### Exercise description
Among the entries that follow, the required portion opens with the line containing "Se 3.262 -5.656 -10.874" and closes with the line containing "Se -0.007 -1.909 -5.195". Give that portion again exactly, and nothing else.

### Extracted records

Relaxed structures: Mo2SSe3

One point defect at a time was put into Mo2SSe3: Mo vacancy (next to 6 Se); S interstitial. The perfect cell has 24 atoms. Its lattice was held, and the atoms relaxed.

A neutral Mo vacancy (next to 6 Se) in Mo2SSe3 (P3m1), 24-atom cell, relaxed in r2SCAN+D3(BJ) (VASP):
{"group": "P3m1", "cell": {"a": 6.534, "c": 12.826}, "sites": [["Mo", "1a", 0, 0, 0.7424], ["Mo", "3d", 0.1659, 0.3319, 0.2533], ["Mo", "3d", 0.5, 0, 0.7427], ["S", "1c", "2/3", "1/3", 0.6252], ["S", "3d", 0.1668, 0.3336, 0.6249], ["Se", "1a", 0, 0, 0.1232], ["Se", "1a", 0, 0, 0.3836], ["Se", "1c", "2/3", "1/3", 0.8738], ["Se", "3d", 0.1666, 0.3332, 0.8738], ["Se", "3d", 0.5031, 0.0062, 0.1252], ["Se", "3d", 0.5044, 0.0088, 0.38]]}

A neutral S interstitial in Mo2SSe3 (P3m1), 24-atom cell, relaxed in r2SCAN+D3(BJ) (VASP):
25
Lattice="3.267 -5.6586 0 -6.534 0 0 0 0 -12.8264" pbc="T T T"
Se -0.074 -5.616 -11.001
Se -1.686 -2.799 -11.033
Se 1.56 -2.787 -11.001
Se 3.262 -5.656 -10.874
Mo -1.667 -4.667 -9.301
Mo 1.565 -4.676 -9.314
Mo -3.326 -1.852 -9.346
Mo -0.059 -1.882 -9.301
S -0.049 -5.64 -7.831
S 3.216 -5.629 -7.825
S -1.703 -2.789 -7.832
S 1.593 -2.796 -7.831
Se -1.618 -4.698 -5.195
Se 1.637 -4.718 -5.21
Se -3.239 -1.902 -5.184
Se -0.007 -1.909 -5.195
Mo -4.89 -2.801 -3.554
Mo -6.494 -0.023 -3.578
Mo -3.286 -0.024 -3.554
Mo -1.621 -2.837 -3.491
S 1.634 -4.716 -2.241
Se -1.625 -4.744 -1.85
Se 0.029 -1.879 -1.85
Se -3.268 -1.886 -1.831
Se 2.146 -5.011 -0.208

Relaxed structures: InAlO3

In InAlO3, one In atom in 8 was replaced by Zn, Mo or Pb. All runs used one cell of 40 atoms, in which the atoms and the lattice relaxed.

Zn substituting for In in InAlO3 (R32), 1 in 8, spin-polarized, relaxed in PBEsol (VASP):
{"group": "R3", "cell": {"a": 10.34, "c": 13.565}, "sites": [["Al", "3a", 0, 0, 0.1037], ["Al", "3a", 0, 0, 0.8966], ["Al", "9b", 0.1662, 0.3351, 0.4361], ["Al", "9b", 0.1681, 0.3382, 0.2301], ["In", "3a", 0, 0, 0.402], ["In", "9b", 0.003, 0.5032, 0.3903], ["In", "9b", 0.1672, 0.8316, 0.9402], ["O", "9b", 0.0005, 0.8647, 0.9999], ["O", "9b", 0.0009, 0.6698, 0.4997], ["O", "9b", 0.0019, 0.1724, 0.4997], ["O", "9b", 0.0024, 0.1676, 0.1663], ["O", "9b", 0.0307, 0.3336, 0.3331], ["O", "9b", 0.0335, 0.8345, 0.334], ["O", "9b", 0.1658, 0.0011, 0.8334], ["O", "9b", 0.1734, 0.6996, 0.3314], ["Zn", "3a", 0, 0, 0.6149]]}

Mo substituting for In in InAlO3 (R32), 1 in 8, spin-polarized, relaxed in PBEsol (VASP):
{"group": "R3", "cell": {"a": 10.367, "c": 13.567}, "sites": [["Al", "3a", 0, 0, 0.1036], ["Al", "3a", 0, 0, 0.8967], ["Al", "9b", 0.1666, 0.334, 0.2309], ["Al", "9b", 0.1672, 0.3352, 0.437], ["In", "3a", 0, 0, 0.39], ["In", "9b", 0.0008, 0.5003, 0.6071], ["In", "9b", 0.0029, 0.502, 0.3908], ["Mo", "3a", 0, 0, 0.5957], ["O", "9b", 0.0008, 0.669, 0.5001], ["O", "9b", 0.0018, 0.3662, 0.0016], ["O", "9b", 0.0023, 0.1668, 0.1675], ["O", "9b", 0.0027, 0.1721, 0.5027], ["O", "9b", 0.0317, 0.8311, 0.3348], ["O", "9b", 0.1357, 0.1347, 0.0004], ["O", "9b", 0.1663, 0.0018, 0.8339], ["O", "9b", 0.1738, 0.6982, 0.3312]]}

Pb substituting for In in InAlO3 (R32), 1 in 8, spin-polarized, relaxed in PBEsol (VASP):
{"group": "R3", "cell": {"a": 10.455, "c": 13.627}, "sites": [["Al", "3a", 0, 0, 0.1023], ["Al", "3a", 0, 0, 0.896], ["Al", "9b", 0.0018, 0.5017, 0.1033], ["Al", "9b", 0.0041, 0.5016, 0.8959], ["In", "3a", 0, 0, 0.398], ["In", "9b", 0.1664, 0.8317, 0.9424], ["In", "9b", 0.1671, 0.3376, 0.727], ["O", "9b", 0.001, 0.1648, 0.1659], ["O", "9b", 0.0014, 0.8664, 0.999], ["O", "9b", 0.0027, 0.669, 0.1668], ["O", "9b", 0.0313, 0.8378, 0.3329], ["O", "9b", 0.0325, 0.3348, 0.3314], ["O", "9b", 0.152, 0.6984, 0.3345], ["O", "9b", 0.1605, 0.4913, 0.1644], ["O", "9b", 0.1657, 0.0022, 0.8311], ["Pb", "3a", 0, 0, 0.6206]]}

Relaxed structures: GeSiCSn

Films of GeSiCSn with (11-20) faces were cut to different thicknesses. Each has the bulk's composition, and bare surfaces. Indices refer to the conventional cell of the ordered crystal (P3m1). The in-plane lattice was held at the bulk's, and all atoms relaxed.

The (11-20) surface of GeSiCSn (P3m1), 3.7 Å film, relaxed in PBE (GPAW):
8
Lattice="6.2433 0 0 0 6.4948 0 0 0 14.8749" pbc="T T F"
Ge 5.54 5.548 5.962
C 2.006 0.917 7.006
Sn 3.139 5.669 7.001
Si 0.241 0.856 7.231
Si 0.241 4.103 7.644
Sn 3.139 2.422 7.873
C 2.006 4.164 7.869
Ge 5.54 2.301 8.913

The (11-20) surface of GeSiCSn (P3m1), 5.6 Å film, relaxed in PBE (GPAW):
12
Lattice="6.2433 0 0 0 6.4948 0 0 0 16.7498" pbc="T T F"
Ge 5.687 5.14 6.01
Si 0.265 0.838 6.733
C 2.035 1.014 6.709
Sn 3.124 5.68 6.769
Sn 2.779 2.264 8.375
Ge 5.466 2.334 8.375
C 2.103 4.41 8.375
Si 0.206 4.618 8.375
Si 0.265 0.838 10.017
C 2.035 1.014 10.041
Sn 3.124 5.68 9.981
Ge 5.687 5.14 10.74

The (11-20) surface of GeSiCSn (P3m1), 7.5 Å film, relaxed in PBE (GPAW):
16
Lattice="6.2433 0 0 0 6.4948 0 0 0 18.6247" pbc="T T F"
Ge 5.69 5.225 5.842
Si 0.253 0.758 6.892
C 2.03 0.898 6.95
Sn 3.209 5.63 6.854
Si 0.218 4.528 8.135
C 2.118 4.377 8.296
Sn 2.819 2.262 8.427
Ge 5.515 2.303 8.462
Sn 2.819 5.509 10.198
Ge 5.515 5.55 10.163
C 2.118 1.13 10.329
Si 0.218 1.28 10.49
Si 0.253 4.005 11.733
C 2.03 4.145 11.675
Sn 3.209 2.383 11.771
Ge 5.69 1.977 12.782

### Final answer
Se 3.262 -5.656 -10.874
Mo -1.667 -4.667 -9.301
Mo 1.565 -4.676 -9.314
Mo -3.326 -1.852 -9.346
Mo -0.059 -1.882 -9.301
S -0.049 -5.64 -7.831
S 3.216 -5.629 -7.825
S -1.703 -2.789 -7.832
S 1.593 -2.796 -7.831
Se -1.618 -4.698 -5.195
Se 1.637 -4.718 -5.21
Se -3.239 -1.902 -5.184
Se -0.007 -1.909 -5.195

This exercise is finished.